Enhancing Speaking Styles in Conversational Text-to-Speech Synthesis with Graph-based Multi-modal Context Modeling
This addresses the need for more natural and context-aware speech synthesis in conversational AI applications, representing an incremental improvement over existing methods.
The paper tackled the problem of synthesizing speech with appropriate speaking styles in conversational text-to-speech systems by proposing a graph-based multi-modal context modeling method, which outperformed state-of-the-art methods in MOS and ABX preference rates.

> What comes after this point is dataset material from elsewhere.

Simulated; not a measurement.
{"formula": "La3In4", "space_group": "Cmcm", "property": "relaxed structure and formation energy", "method": {"name": "r²SCAN", "program": "dft", "known_error": "On alloys and other crystals with few anions or none in our tests, it missed measured formation enthalpies by 0.05 eV per atom and volumes by 1.5% on average. Its competing phases and elements may have used any of our builds. Put on one zero, their energies agreed within 0.13 meV per atom in nine of ten, but about one magnetic run in fifty ended in another state."}, "notes": ["A learned potential took the relaxation's first steps, and DFT finished it. No distortion of lower symmetry was looked for, except any that an order of spins or orbitals brings, so the crystal may be unstable against one.", "The hull is built from a list of measured and predicted phases of these elements, in the same method. Most of those were relaxed by a learned potential and then loosely by DFT, which in a few left the potential's cell as it was.", "The states at the Fermi level are averaged over about 0.1 eV.", "A label such as La1 counts that element's sites, in the structure's order.", "The formation energy is relative to double hcp La and tetragonal In.", "Our list of phases has no other structure of this formula, so none was compared."], "structure": {"cell": {"a": 4.703, "b": 11.934, "c": 15.477}, "sites": [["La", "4c", 0, 0.0036, 0.25], ["La", "8f", 0, 0.2914, 0.0997], ["In", "4a", 0, 0, 0], ["In", "4c", 0, 0.7299, 0.25], ["In", "8f", 0, 0.4202, 0.602]], "relaxed_in": "r²SCAN", "before_relaxation": {"source": "a calculated one from the Alexandria database", "space_group": "Cmcm", "cell": {"a": 4.669, "b": 11.951, "c": 15.619}, "sites": [["La", "4c", 0, 0.0051, 0.25], ["La", "8f", 0, 0.2956, 0.0992], ["In", "4a", 0, 0, 0], ["In", "4c", 0, 0.7344, 0.25], ["In", "8f", 0, 0.4166, 0.6022]]}}, "values": {"formation_energy_eV_per_atom": -0.609, "energy_above_hull_meV_per_atom": 66, "cohesive_energy_eV_per_atom": 3.66, "band_gap_eV": 0.0, "states_at_fermi_level_per_eV_per_atom": 0.59, "unenhanced_sommerfeld_coefficient_mJ_per_K2_per_mol_of_atoms": 1.4, "density_g_per_cm3": 6.7, "volume_Å3_per_atom": 31.02, "magnetic_order": "none", "dimensions_of_bonding": 3, "is_polar": false, "nearest_neighbours_Å": {"In–In": 2.91, "La–In": 3.27}, "neighbours": {"La1": "9 In at 3.27 to 3.87 Å and 6 La (2 at 4.15 and 4 at 4.17 Å)", "La2": "9 In at 3.39 to 3.80 Å and 5 La (2 at 4.00, 1 at 4.15 and 2 at 4.17 Å)", "In1": "4 In at 2.99 Å and 8 La (4 at 3.76, 2 at 3.80 and 2 at 3.87 Å) [icosahedron]", "In2": "2 In at 2.91 Å (104° apart) and 7 La (1 at 3.27, 4 at 3.39 and 2 at 3.58 Å)", "In3": "3 In (1 at 2.91 and 2 at 2.99 Å) and 6 La at 3.41 to 3.48 Å"}, "lowest_mixture_of_other_formulas": [{"formula": "La3In5", "space_group": "Cmcm", "share_of_atoms": 0.571, "formation_energy_eV_per_atom": -0.686, "structure_is_by_analogy": true}, {"formula": "LaIn", "space_group": "I4/mmm", "share_of_atoms": 0.429, "formation_energy_eV_per_atom": -0.66, "structure_is_from": "our own calculations"}], "energy_above_that_mixture_meV_per_atom": 66}, "notes_on_the_results": {"notes": ["No lower state came from starting with parallel or opposed spins."]}, "run_times": {"relaxation_and_ground_state": ["The learned potential PET-MAD, first guess at the structure, which DFT may not use (14 atoms): 19 s on 4 vCPUs (AMD EPYC).", "r²SCAN single point, 2 runs (14 atoms): 33 s (96 k-points, light settings) and 67 s (24 k-points, spin-polarised) on 4 vCPUs (Intel Xeon).", "r²SCAN single point, 9 runs: from 16 s (14 atoms, 96 k-points, spin-polarised, light settings) to 78 s (28 atoms, 48 k-points, spin-polarised, light settings) on 16 vCPUs (Intel Xeon), summing to 6.2 min.", "r²SCAN relaxation (14 atoms, 96 k-points, 6 steps): 22 s on 16 vCPUs (Intel Xeon).", "r²SCAN single point with band energies (14 atoms, 120 k-points, bands at 112 k-points): 36 s on 16 vCPUs (Intel Xeon).", "Together these used 2.0 vCPU-hours."]}}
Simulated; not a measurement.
{"formula": "Ca2Al2Hf2O9", "space_group": "Pbcn", "property": "refractive index and optical absorption", "method": {"name": "r²SCAN by independent particles, moved to HSE06's gap, without excitons, local fields, phonons or spin–orbit coupling", "program": "dft", "known_error": "In our tests on 54 crystals with direct gaps over 1.2 eV, it missed the refractive index measured below the gap by 3% on average, while Abbe numbers were about a quarter too high, and absorption near the edge was often only half the measured."}, "notes": ["The onsets share the error of HSE06's gap. In our tests on 19 crystals other than halides to which it gave over 6 eV, HSE06 missed the measured gap, mostly an edge of absorption, by 0.65 eV on average, and was usually too narrow.", "Coordinates of k are in the reciprocal axes of the conventional cell.", "The remaining notes are on the crystal's structure and ground state.", "The gap in r²SCAN is typically 20 to 30% too narrow, by our tests."], "values": {"refractive_index_at_long_wavelengths": 1.82, "electronic_permittivity": 3.31, "refractive_index_at_589_nm": 1.84, "refractive_index_at_589_nm_by_polarisation": {"along a": 1.84, "along b": 1.86, "along c": 1.82}, "birefringence_at_long_wavelengths": 0.039, "birefringence_at_589_nm": 0.041, "abbe_number": 53, "onset_of_direct_absorption_at_1_per_μm_eV": 6.91, "onset_above_band_gap_eV": 0.07, "onset_of_direct_absorption_at_10_per_μm_eV": 7.12, "direct_absorption_at_589_nm_per_μm": 0, "efficiency_of_an_ideal_solar_cell_0.5_μm_thick_by_direct_absorption_percent": 0.0}, "structure": {"cell": {"a": 9.074, "b": 5.53, "c": 14.904}, "sites": [["Ca", "8d", 0.0643, 0.1392, 0.1442], ["Al", "8d", 0.1586, 0.3073, 0.528], ["Hf", "8d", 0.1537, 0.3587, 0.8326], ["O", "4c", 0, 0.4816, 0.25], ["O", "8d", 0.0125, 0.2318, 0.9266], ["O", "8d", 0.1636, 0.3108, 0.4095], ["O", "8d", 0.1645, 0.0309, 0.7724], ["O", "8d", 0.2279, 0.4227, 0.0723]], "relaxed_in": "r²SCAN", "starting_structure": "a guess, made by putting other elements into another crystal's structure, and relaxing or resizing it with learned potentials"}, "ground_state": {"method": "r²SCAN", "program": "dft", "energy_above_hull_meV_per_atom": 0, "magnetic_order": "none"}, "notes_on_the_results": {"notes": ["Every transition is moved up by 1.04 eV, which makes the least direct gap 6.84 eV, as in HSE06. That is also its band gap.", "The transition across r²SCAN's least direct gap, at a point near k = (0, 0.36, 0), is weak: its Kane energy 2|p|²/m is 0.24 eV, as a mean over polarisations (0.00 along a, 0.00 along b and 0.71 along c). The first transition at that point whose mean Kane energy is 1 eV or more lies 0.50 eV higher.", "Some polarisation reaches 1 per μm at 6.85 eV, and at 7.02 eV all of them do, a spread of 0.17 eV. By axis, it is first reached at 6.99 eV along a, 7.02 eV along b and 6.85 eV along c.", "Up to 14 eV, the mean ε₂, smoothed by 0.1 eV, has peaks of 4.3 at 8.9 eV and 4.3 at 10.3 eV."]}, "run_times": {"this_property": ["HSE06 single point with band energies (60 atoms, 8 k-points, bands at 6 k-points): 48 s on 32 vCPUs (AMD EPYC).", "r²SCAN single point with independent-particle optics (60 atoms, 30 k-points, 521 bands, k·p interpolation between the k-points): 2.6 min on 16 vCPUs (AMD EPYC).", "r²SCAN single point with independent-particle optics (60 atoms, 30 k-points, 1 k-point for the optics, 196 empty bands): 56 s on 16 vCPUs (AMD EPYC).", "Together these used 83 vCPU-minutes."]}}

Comparing with traditional text-to-speech (TTS) systems, conversational TTS systems are required to synthesize speeches with proper speaking style confirming to the conversational context. However, state-of-the-art context modeling methods in conversational TTS only model the textual information in context with a recurrent neural network (RNN). Such methods have limited ability in modeling the inter-speaker influence in conversations, and also neglect the speaking styles and the intra-speaker inertia inside each speaker. Inspired by DialogueGCN and its superiority in modeling such conversational influences than RNN based approaches, we propose a graph-based multi-modal context modeling method and adopt it to conversational TTS to enhance the speaking styles of synthesized speeches. Both the textual and speaking style information in the context are extracted and processed by DialogueGCN to model the inter- and intra-speaker influence in conversations. The outputs of DialogueGCN are then summarized by attention mechanism, and converted to the enhanced speaking style for current utterance. An English conversation corpus is collected and annotated for our research and released to public. Experiment results on this corpus demonstrate the effectiveness of our proposed approach, which outperforms the state-of-the-art context modeling method in conversational TTS in both MOS and ABX preference rate.